Into my life comes a dumpbin full of DVD’s at £3.00 each, temporarily arresting my progress through Fopp. Movie Legends. They don’t look promising. Murky covers and nothing on the back but a plot summary (that does however, in the case of Attack, include the ending). No 8k restoration, no ‘making of’ featurette, no interview with surviving cast and crew members if any. Not even a trailer.
Nevertheless, £3.00. And Attack of the Giant Leeches, which is the most alluring title on display, is a film I am aware of, but have never seen, and although there simply isn’t time for me to watch all the films I want to, something about this one nags at me. It’s as if The Attack Of The Giant Leeches was a historical event, and not knowing about it will severely impact on my understanding of the world I live in.
So I buy it. It’s 53 minutes long – less than an hour of my life.
The transfer is dreadful; then again so is the film. The leeches are a curious mix of octopus, manta ray and, well yes, giant leech. But what they mostly bring to mind is people swimming around in bizarrely modified bin liners. The best sequence, depicting an underwater cavern full of victims trapped and being fed upon by the leeches, brings to mind a sado-masochistic orgy conducted by outré plastic fetishists. 53 minutes of this would have sufficed, but no, unfortunately the film needs to make stabs at having a ‘plot’ and an ‘explanation’.
Well not so much in the way of an explanation. When the heroine asks her doctor father how such creatures could have come to exist the best he can offer is: ‘The proximity of Cape Canaverel might have something to do with it’. Had the budget run to it the locals might have descended upon Cape Canaverel with flaming torches and pitchforks but needless to say the budget does not run to it. It barely runs to acting.
Ken Clark plays square-jawed game warden hero Steve (maybe that square jaw is what inhibits his ability to deliver a line with any conviction), who initially objects to a suggestion that dynamite be used to destroy the creatures because this will also decimate the local wildlife.
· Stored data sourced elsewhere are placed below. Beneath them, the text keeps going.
Li 0.02 2.934 15.063
Li 0.02 7.133 15.063
Co 3.281 0 15.344
Co 2.531 3.705 15.521
Co 2.531 6.363 15.521
P 5.424 0 15.898
P 2.131 1.68 16.113
P 2.131 8.387 16.113
Li 5.004 5.034 16.423
Co 0.881 5.034 16.69
Li 4.489 2.128 16.815
Li 4.489 7.94 16.815
Co 0.221 1.19 16.915
Co 0.221 8.878 16.915
P 0.468 3.165 17.465
P 0.468 6.903 17.465

A (21-31) slab (21 Co, 21 Li and 21 P atoms), relaxed in r2SCAN+rVV10 with the first 22 atoms held:
63
Lattice="6.7707 0 0 1.0661 8.9929 0 0 0 25.4644" pbc="T T F"
P 4.451 4.297 10.648
Co 1.428 1.503 10.786
Co 5.606 8.248 10.791
Li 3.985 1.913 11.063
Li 3.883 6.485 11.629
Li 1.388 8.198 11.755
P 3.737 8.941 11.76
P 1.066 3.357 12.038
Co 1.331 5.609 12.036
P 6.232 6.767 12.316
Co 6.321 1.725 12.46
Co 3.208 3.973 12.454
Li 5.765 4.383 12.731
Li 5.663 8.955 13.297
Li 2.102 1.675 13.424
P 4.451 2.418 13.429
P 2.847 5.828 13.707
Co 3.111 8.079 13.704
P 0.176 0.244 13.985
Co 1.331 4.195 14.128
Co 4.989 6.443 14.123
Li 7.546 6.853 14.4
P 3.621 5.038 7.152
Co 3.786 7.195 7.216
P 2.01 8.244 7.387
Co 2.173 3.464 7.621
Co 5.664 5.523 7.65
Li 1.46 5.948 7.635
Li 0.304 1.511 8.076
P 6.965 3.951 8.312
Li 4.637 3.249 8.373
P 5.43 7.454 8.629
Co 4.46 0.65 8.817
P 2.658 1.824 8.892
Co 7.505 8.038 9.07
Co 3.849 5.843 9.23
Li 3.304 8.443 9.438
Li 2.091 4.035 9.985
Li 6.4 5.712 10.079
P 1.957 6.486 10.114
P 6.08 0.901 10.326
Co 6.308 3.114 10.32
Li 6.384 2.417 14.926
Li 3.857 4.162 15.069
P 6.271 4.917 15.142
Co 3.803 1.58 15.334
P 4.627 8.271 15.394
P 1.948 2.779 15.707
Co 3.154 6.641 15.818
Co 6.75 8.87 15.763
Li 1.484 0.304 16.012
P 1.279 7.384 16.759
Co 5.538 3.889 16.859
Li 1.332 4.883 16.943
Li 5.755 6.664 16.926
P 5.346 1.707 16.992
Co 0.673 2.253 17.334
P 3.906 5.193 17.321
Co 3.727 0.283 17.365
Li 3.291 2.897 17.964
P 1.977 0.878 18.36
Li 3.135 7.329 18.398
Li 6.348 0.012 18.464

A (10-12) slab (21 Co, 21 Li and 21 P atoms), relaxed in r2SCAN+rVV10 with the first 24 atoms held:
63
Lattice="5.8126 0 0 0 10.6496 0 0 0 25.8181" pbc="T T F"
Co 1.458 1.698 10.994
Li 0.493 7.023 10.994
P 2.906 7.023 10.994
Co 5.084 0.504 11.405
P 2.906 0.112 11.541
Li 4.113 5.047 11.675
Li 1.207 4.24 11.954
P 0 9.175 12.088
Co 2.177 8.783 12.223
P 0 2.264 12.635
Li 3.399 2.264 12.635
Co 4.364 7.589 12.635
Co 2.177 6.395 13.047
P 0 6.003 13.182
Li 1.207 0.288 13.316
Li 4.113 10.131 13.595
P 2.906 4.416 13.729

However, when his father-in-law the doctor goes ahead and does it anyway, he only glares at him – and then later presides over a second (arguably successful) attempt. Indeed, this time he depresses the plunger with his own hands. So much for the ecosystem.
The only really lively characters come in at the start of the film, which introduces a sordid love triangle between overweight bar owner Dave, his young floozy wife Liz, and Cal, one of the bar’s patrons. Their noir-ish situation suggests a vision of human relations as essentially parasitic, with each participant only interested in what they can take from the other, be it sex or security. Are we the real giant leeches? the film might be asking. Only to answer ‘no’, as the actual leeches capture Liz and Cal. Meanwhile Dave, guilt-stricken at having forced the pair into the swamp at gunpoint, hangs himself in jail.
Although in fact Bernard L. Kowalski’s film never offers anything as definite as a ‘no’. It’s too apathetic, as though something of the moribund atmosphere of the swamp has seeped into it and its characters. Even the shapeless quality of the ‘leeches’ partakes of this; and look at how easily Steve gives up on his ecological principles. The doctor claims at the end that there will be ‘tests’ to determine the nature of the leeches, but I’m not convinced – they’ll probably just forget all about it, until it happens again.
THE END comes up over a shot of the swamp waters and as some weird scientific noise overwhelms the soundtrack you feel that it could just as well be the beginning as the end. Keep watching the swamps. Or don’t bother.